As a landscape professional, you might ask yourself: What’s the point of trade associations? Why do they exist? Who benefits? Well, look no further, because we have answers.
Trade associations advance their industries through collaboration, instruction, product displays, and accreditation. They exist to cultivate industry knowledge and practices.
For Canada’s landscaping industry, Landscape Ontario is the association of choice with over 2,000 registered professionals amongst its ranks. Their code of ethics exhibits a common ground of professionalism and reliability.
Landscape Ontario hosts an annual Congress, which remains the biggest event of the year for Canada's landscaping industry. Since our Canada office opened just last year, we sent our Landmark Product Marketing Manager, Eric Gilbey, PLA, to Toronto to help acquaint the office to new industry exposures.
Once back in Maryland, Gilbey had tons to say about the value of trade associations in general. And he attends trade shows like Congress as part of his job, so his input is particularly meaningful!
“It’s a tremendous experience for landscape and horticultural professionals in that province,” Gilbey said. The Congress, to Gilbey, is much more than a simple meet-up: in an increasingly digital world of design, it marks the significance of in-person, organic collaboration.
Bobbie Schwartz of Bobbie's Green Thumb presenting design plans at the Landscape Ontario Congress.

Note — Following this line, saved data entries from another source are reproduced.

Machine-learning estimates for possibly hypothetical materials.

[ML-r2SCAN+rVV10] 1L-antimonene/TiC(100): ideal work of separation (unrelaxed) = 0.60 J/m2
[ML-HSE06 hybrid DFT] K₃SbSe₄ [I-43m, #217], Se interstitial (remark: further charges may be stable): charge-state transition level (+/0) referenced to the VBM = 0.45 eV
[ML-r2SCAN meta-GGA] VCd₄Ni₃Sb₄Se₁₂ [P4, #75]: ΔE_f = -0.45 eV/atom
[ML-r2SCAN meta-GGA] TaNb4S4 [P-3]: bulk modulus B = 145 GPa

Neural-network predictions (not calculations).

[ML-r²SCAN+rVV10] tetragonal RuO₂ (110)/cubic SrS (100) stack (remark: this method failed a lab check): work of separation (WoS) = 0.84 J/m^2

Beyond the thousands of products and technologies displayed at the event, the Congress hosts seminars aimed at “advancing the horticultural industry,” according to their website, making it an all-together valuable experience for professionals looking to expand their industry influence.
A Closer Look at Congress
January’s congress was massive. It was a 3-day, 10-acre conference with over 600 vendors and 13,000 attendees.

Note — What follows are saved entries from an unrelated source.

# Output of a DFT surrogate for real and hypothetical materials

When the B2 HoMg (110)/cubic AlAs (100) interface, lattice match 2 is calculated with ML-r2SCAN+rVV10 with HSE06 band edges (remark: this method failed a lab check; 4f levels left out), the electron Schottky barrier is 0.73 eV.

We ran ML-r2SCAN+rVV10 with HSE06 band edges on the rutile IrO2 (100)/cubic TiPtSn (100) interface (remark: this method failed a lab check) and found that its electron Schottky barrier is 1.00 eV.

When the cubic PrB6 (111)/rock-salt MgO (100) interface is calculated with ML-r2SCAN+rVV10 with HSE06 band edges (remark: this method failed a lab check; 4f levels left out), the electron Schottky barrier is 3.06 eV.

When C2/m CuAl(001) on R-3c Al2O3(0001), fit 2 is calculated with ML-r2SCAN+rVV10 with HSE06 band edges (remark: this method failed a lab check), the electron Schottky barrier is 3.84 eV.

We ran ML-r2SCAN+rVV10 with HSE06 band edges on the D022 NbGa3 (101)/trigonal SnS2 (0001) interface (remark: this method failed a lab check) and found that its electron Schottky barrier is 0.50 eV.

We ran ML-r2SCAN+rVV10 with HSE06 band edges on the L12 NbRh3 (100)/tetragonal BaAl2Te4 (100) interface (remark: this method failed a lab check) and found that its electron Schottky barrier is 0.80 eV.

“It allows landscape professionals to understand broader industry context and ways to apply this knowledge to benefit themselves and their clients,” Gilbey said.

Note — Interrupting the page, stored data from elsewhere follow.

Estimates, from a fitted model

Columns: ML-estimated thermal expansion coefficient α [ppm/°C]; ML-estimated modulus of rigidity [GPa]; ML-estimated thermal conductivity [W/(m K)]
YEr2BrO4 = 10 44.5 3.41
ErZn4B3O10 = 6.4 48.6 3.31
Ga₇TlSe₁₁ = 10 19.4 0.94
Na₀.₉₉Fe₀.₈₅Ni₀.₁₅S₂ = 18 13.8 3.00
CSe = 26 3.92 6.1
VI₅ (P1̄, triclinic) = 33 5.7 0.69
Hg0.6Cd0.4S = 4.0 16.6 1.30
NB₂ = 5.7 140 94
CaC3O7 = 17 19.2 2.46
Ti₀.₉Nb₀.₁ (Cmcm, orthorhombic) = 10 40.2 12.1
Pt₀.₈₅Ir₀.₁₅ = 9 75 41.6
Cs₅PS₄Se = 31 6.3 0.484
F = 44 3.52 2.33
AlYbSi = 13 48.2 15.3
In₄Cu₁₂S₁₃ = 13 23.0 1.46
KGa₀.₉B₀.₁CuF₆ = 17 22.7 1.90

To illustrate, he referred to a presentation where an audience member mentioned integrated pest control, a topic that’s perhaps easy to overlook in landscape design. “Hearing adjacent industry colleagues — entomologists and organic plant care specialists, for example — discussing better plant choices and maintenance practices can really enhance design acumen in these small but noticeable ways,” he added.
Terry Vanderkruk has attended the Congress since its inception. In a testimonial, he cited validity as one of the major reasons to get involved: “Landscape Ontario has such a high professional standard that, if you can slap that logo on your cars or on your buildings, you are part of that professional industry that holds such high standards — why would you not want to be a part of that?”
The exposure and awareness offered by trade shows can boost any designer’s repertoire, validating them as creatives. And that’s not to mention the awards.
Landscape Ontario hosts an awards show, brazenly referred to as “the Oscars of the green profession,” aimed at recognizing overall design excellence and appeal. They award plaques in landscape construction, maintenance, design, irrigation, interior plantscaping, gardening, and growing — a wide range of categories that Gilbey called “a pleasant surprise.” He said it seems like Landscape Ontario wants its members to feel recognized, to truly appreciate what membership entails.
One of our users, Partridge Fine Landscapes Ltd., a firm in Toronto, won four Landscape Ontario Awards of Excellence for their project featuring an outdoor TV space. Congress incited Gilbey to note a rising trend of unique outdoor spaces, with features like outdoor TVs, lap pools, and sports courts, a useful consideration as we continue adapting Vectorworks Landmark to industry trends.
Members of Partridge Fine Landscapes, Ltd. receiving Landscape Ontario Awards of Excellence.
Image courtesy of Partridge Fine Landscapes, Ltd.
Want to get involved?
There’s a trade association nearly everywhere, it’s just a matter of finding the right one for you.
In the UK, there’s the Association of Professional Landscapers which, similar to Landscape Ontario, breeds a common ground of reliability — the goal is to provide consumers with a database of accredited landscapers to choose from.
Back in the U.S., The National Association of Landscape Professionals (NALP) has nearly 100,000 members and trains and accredits landscapers. Colocated with the GIE+Expo event, which boasts around 18,000 attendees, the NALP hosts an annual conference they call LANDSCAPES, whose mission matches that of the Landscape Ontario Congress.
The Association of Professional Landscape Designers offers professional connectivity and development to landscape desginers — in 1990 they introduced the APLD certification “to advance the profession of landscape design and to promote the recognition of landscape designers as qualified and dedicated professionals.” APLD hosts the APLD International Design Conference, happening this year July 25 – 29 in Seattle, Washington.
If you need one more reason to consider joining an association, look at what APLD’s president, Danilo Maffei, says: “I haven’t missed a conference since 2005. I block out this week in my calendar every single year. I make the time; I make the commitment. Yeah, it’s time away from the office. Yes, it’s money I need to spend, but it’s money well-spent. I get re-energized. I’m with people I love. We work hard together, we play, and we laugh. It’s a week that I wouldn’t miss.”